## PAGE EXTRACT

┌──

When you read about some of the atrocities humans have wrought against animals, it can be easy to disconnect and to pretend as if these actions are somewhere far separated from your own personal world. Everyday there seems to be news about a new form of abuse being used on farmed animals, a new species we are pushing to the brink of extinction, or a new trend in inflicted cruel and unusual torture on pets and other animals that trust us to care for them. While we all wish that the suspended reality where these acts do not exist was real-life, sadly, this is simply not the case.
But what if rather than shutting down, or ignoring the news, and trying to escape this reality, we took action? When you see something that makes you want to look away, chances are you aren’t the only person who is upset, but many other people who are upset too. Australian social documentarian and conservation photographer, Sam Edmonds, knows exactly how hard it can be to witness the myriad of ways humans abuse animals; but, rather than simply pretending it doesn’t happen, he has chosen to showcase it.
Putting his audience face-to-face with some of the lesser known malicious acts, Edmonds challenges viewers to take action. Many of the subjects Edmond’s documents fall outside the purview of mainstream society, and by thrusting them into the spotlight, he brings awareness to issues that rarely get the attention they deserve. So take a look at Edmond’s powerful photos and don’t look away, but be inspired to act!

└──

## TASK INSTRUCTIONS
a) According to the article on animal abuse, what two occupations does Sam Edmonds have?
b) List the three subjects that, as the article on animal abuse puts it, there "seems to be news about" every day.

## PROVIDED MATERIAL
┌──

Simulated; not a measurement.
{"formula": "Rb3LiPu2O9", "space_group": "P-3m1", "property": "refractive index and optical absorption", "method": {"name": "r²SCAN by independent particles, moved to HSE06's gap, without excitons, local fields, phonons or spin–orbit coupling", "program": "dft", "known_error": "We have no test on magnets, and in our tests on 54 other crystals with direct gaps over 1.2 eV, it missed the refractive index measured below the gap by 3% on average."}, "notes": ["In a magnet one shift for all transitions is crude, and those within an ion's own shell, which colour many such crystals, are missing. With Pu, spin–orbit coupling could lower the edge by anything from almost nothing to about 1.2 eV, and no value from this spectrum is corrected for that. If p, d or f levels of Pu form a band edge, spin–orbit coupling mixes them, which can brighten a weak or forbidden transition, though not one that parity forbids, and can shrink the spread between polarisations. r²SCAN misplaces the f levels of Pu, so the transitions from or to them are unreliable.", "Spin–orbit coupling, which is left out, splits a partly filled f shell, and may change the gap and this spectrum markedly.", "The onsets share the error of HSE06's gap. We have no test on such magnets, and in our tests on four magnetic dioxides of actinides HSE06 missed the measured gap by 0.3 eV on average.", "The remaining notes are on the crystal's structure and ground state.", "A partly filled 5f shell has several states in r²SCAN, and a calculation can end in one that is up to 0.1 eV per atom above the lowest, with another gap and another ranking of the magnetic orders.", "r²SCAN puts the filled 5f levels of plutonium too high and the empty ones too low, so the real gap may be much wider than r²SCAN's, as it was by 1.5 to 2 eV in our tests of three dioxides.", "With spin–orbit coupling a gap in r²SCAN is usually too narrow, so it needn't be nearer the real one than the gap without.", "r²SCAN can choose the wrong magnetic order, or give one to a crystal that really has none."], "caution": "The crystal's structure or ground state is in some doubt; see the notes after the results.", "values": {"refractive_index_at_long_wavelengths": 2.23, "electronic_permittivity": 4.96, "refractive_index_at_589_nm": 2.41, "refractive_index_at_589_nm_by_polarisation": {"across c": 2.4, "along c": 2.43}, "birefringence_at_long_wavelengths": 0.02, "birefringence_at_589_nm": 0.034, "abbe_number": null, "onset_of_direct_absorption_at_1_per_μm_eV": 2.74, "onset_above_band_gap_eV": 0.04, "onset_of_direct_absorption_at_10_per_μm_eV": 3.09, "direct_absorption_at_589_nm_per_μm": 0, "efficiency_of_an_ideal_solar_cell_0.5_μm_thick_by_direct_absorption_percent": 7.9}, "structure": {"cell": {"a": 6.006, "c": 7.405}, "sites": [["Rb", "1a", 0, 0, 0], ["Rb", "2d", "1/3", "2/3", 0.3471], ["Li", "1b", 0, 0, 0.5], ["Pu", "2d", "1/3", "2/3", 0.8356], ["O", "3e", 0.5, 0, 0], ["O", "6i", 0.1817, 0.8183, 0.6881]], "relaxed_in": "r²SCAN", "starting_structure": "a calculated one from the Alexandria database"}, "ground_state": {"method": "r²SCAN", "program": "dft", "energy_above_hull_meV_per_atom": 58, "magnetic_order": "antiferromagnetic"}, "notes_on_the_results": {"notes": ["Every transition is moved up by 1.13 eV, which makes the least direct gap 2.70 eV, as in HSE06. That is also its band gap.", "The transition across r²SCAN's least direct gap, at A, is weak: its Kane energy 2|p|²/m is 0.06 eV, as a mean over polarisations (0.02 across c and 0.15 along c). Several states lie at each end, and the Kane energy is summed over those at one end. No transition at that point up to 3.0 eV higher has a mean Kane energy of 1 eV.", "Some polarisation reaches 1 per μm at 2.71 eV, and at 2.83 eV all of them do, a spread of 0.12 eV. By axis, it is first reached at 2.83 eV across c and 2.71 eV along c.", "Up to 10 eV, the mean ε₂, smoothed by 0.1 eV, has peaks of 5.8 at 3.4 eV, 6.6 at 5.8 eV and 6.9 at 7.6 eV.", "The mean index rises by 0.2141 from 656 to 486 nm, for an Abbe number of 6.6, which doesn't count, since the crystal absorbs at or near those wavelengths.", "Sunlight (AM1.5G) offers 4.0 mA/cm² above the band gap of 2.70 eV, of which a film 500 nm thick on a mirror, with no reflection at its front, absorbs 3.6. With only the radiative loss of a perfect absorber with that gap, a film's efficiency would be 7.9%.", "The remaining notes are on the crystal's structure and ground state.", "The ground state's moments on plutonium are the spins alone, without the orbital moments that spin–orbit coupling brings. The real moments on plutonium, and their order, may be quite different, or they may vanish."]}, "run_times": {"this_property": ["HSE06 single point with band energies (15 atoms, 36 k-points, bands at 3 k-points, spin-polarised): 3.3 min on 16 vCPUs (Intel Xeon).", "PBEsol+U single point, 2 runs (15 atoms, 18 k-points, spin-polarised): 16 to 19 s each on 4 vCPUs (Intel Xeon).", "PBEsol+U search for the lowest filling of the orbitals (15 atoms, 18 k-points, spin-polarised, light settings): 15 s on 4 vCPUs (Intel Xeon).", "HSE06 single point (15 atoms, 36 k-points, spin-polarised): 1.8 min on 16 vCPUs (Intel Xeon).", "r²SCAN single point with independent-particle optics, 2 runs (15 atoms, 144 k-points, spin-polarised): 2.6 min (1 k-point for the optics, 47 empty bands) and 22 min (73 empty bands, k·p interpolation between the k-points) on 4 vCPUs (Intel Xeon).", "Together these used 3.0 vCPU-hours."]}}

└──
┌──

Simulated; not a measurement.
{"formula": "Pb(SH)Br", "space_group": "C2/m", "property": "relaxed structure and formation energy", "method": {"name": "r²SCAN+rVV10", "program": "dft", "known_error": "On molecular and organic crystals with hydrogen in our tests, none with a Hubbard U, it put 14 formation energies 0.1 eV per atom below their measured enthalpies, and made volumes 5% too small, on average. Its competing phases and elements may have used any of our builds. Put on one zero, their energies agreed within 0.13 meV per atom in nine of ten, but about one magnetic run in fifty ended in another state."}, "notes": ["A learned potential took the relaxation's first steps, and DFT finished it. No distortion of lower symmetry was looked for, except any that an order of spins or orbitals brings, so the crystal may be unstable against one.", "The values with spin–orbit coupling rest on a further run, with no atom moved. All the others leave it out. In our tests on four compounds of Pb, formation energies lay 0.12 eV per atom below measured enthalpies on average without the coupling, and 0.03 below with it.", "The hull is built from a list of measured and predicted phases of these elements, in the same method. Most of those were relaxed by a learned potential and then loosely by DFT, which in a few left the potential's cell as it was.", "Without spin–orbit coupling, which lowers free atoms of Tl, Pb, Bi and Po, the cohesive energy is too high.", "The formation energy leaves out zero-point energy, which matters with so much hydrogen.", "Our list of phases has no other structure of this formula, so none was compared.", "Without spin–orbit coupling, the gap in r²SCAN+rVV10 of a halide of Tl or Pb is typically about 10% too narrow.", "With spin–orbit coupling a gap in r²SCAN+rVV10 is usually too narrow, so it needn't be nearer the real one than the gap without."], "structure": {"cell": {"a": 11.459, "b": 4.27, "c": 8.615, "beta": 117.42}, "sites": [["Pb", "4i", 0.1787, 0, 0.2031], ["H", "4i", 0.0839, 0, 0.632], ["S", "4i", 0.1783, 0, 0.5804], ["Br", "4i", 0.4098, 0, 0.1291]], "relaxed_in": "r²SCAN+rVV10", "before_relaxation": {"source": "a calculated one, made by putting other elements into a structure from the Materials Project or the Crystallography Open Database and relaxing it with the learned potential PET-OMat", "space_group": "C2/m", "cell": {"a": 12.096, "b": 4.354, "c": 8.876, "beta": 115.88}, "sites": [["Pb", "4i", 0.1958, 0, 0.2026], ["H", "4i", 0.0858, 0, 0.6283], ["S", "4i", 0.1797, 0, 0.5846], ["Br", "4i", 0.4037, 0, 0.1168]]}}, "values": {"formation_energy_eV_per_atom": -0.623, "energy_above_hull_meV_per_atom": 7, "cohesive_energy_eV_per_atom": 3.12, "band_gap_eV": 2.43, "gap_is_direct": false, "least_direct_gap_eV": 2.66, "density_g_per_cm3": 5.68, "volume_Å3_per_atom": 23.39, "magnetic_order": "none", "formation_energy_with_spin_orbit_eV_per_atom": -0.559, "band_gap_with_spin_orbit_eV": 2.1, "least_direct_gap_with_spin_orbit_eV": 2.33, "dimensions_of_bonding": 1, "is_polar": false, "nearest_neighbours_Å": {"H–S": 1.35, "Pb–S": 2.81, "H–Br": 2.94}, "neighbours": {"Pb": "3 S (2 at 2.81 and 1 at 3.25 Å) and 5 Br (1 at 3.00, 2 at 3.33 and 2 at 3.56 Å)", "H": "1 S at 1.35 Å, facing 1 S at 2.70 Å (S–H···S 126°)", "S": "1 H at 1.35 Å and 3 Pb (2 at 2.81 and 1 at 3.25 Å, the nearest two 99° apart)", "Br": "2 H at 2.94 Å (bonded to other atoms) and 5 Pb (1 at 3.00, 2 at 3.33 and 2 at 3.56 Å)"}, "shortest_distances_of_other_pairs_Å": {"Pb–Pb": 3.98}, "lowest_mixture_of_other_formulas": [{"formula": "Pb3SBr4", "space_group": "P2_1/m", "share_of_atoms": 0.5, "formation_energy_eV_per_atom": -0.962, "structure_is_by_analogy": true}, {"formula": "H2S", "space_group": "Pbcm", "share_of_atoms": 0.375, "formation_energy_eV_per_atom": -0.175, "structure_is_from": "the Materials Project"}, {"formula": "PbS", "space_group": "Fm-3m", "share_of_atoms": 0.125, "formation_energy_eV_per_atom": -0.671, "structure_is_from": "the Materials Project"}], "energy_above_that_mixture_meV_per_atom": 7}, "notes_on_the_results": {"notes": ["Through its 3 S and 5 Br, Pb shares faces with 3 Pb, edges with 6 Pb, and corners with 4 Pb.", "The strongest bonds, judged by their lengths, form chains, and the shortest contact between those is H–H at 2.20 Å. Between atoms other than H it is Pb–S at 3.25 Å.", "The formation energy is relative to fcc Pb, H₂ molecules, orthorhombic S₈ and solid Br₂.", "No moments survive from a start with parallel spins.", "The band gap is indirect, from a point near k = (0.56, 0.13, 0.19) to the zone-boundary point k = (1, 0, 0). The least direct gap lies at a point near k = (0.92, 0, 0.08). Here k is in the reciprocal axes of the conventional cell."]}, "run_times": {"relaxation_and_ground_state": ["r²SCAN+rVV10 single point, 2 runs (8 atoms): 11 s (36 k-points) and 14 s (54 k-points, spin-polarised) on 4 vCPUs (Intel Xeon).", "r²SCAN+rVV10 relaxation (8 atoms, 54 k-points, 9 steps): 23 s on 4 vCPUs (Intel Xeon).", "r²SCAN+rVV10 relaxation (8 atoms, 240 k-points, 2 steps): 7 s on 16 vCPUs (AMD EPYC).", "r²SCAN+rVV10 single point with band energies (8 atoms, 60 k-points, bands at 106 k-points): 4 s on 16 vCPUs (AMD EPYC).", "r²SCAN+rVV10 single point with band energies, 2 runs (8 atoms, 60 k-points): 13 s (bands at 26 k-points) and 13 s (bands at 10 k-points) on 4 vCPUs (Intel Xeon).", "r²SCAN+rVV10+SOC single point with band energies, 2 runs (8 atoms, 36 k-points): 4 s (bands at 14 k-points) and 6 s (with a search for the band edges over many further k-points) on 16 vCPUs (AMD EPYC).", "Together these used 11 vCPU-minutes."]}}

└──

## RESULTS BY TASK
a) He is a social documentarian and a conservation photographer.

b)
- A new form of abuse being used on farmed animals
- A new species we are pushing to the brink of extinction
- A new trend in inflicted cruel and unusual torture on pets and other animals that trust us to care for them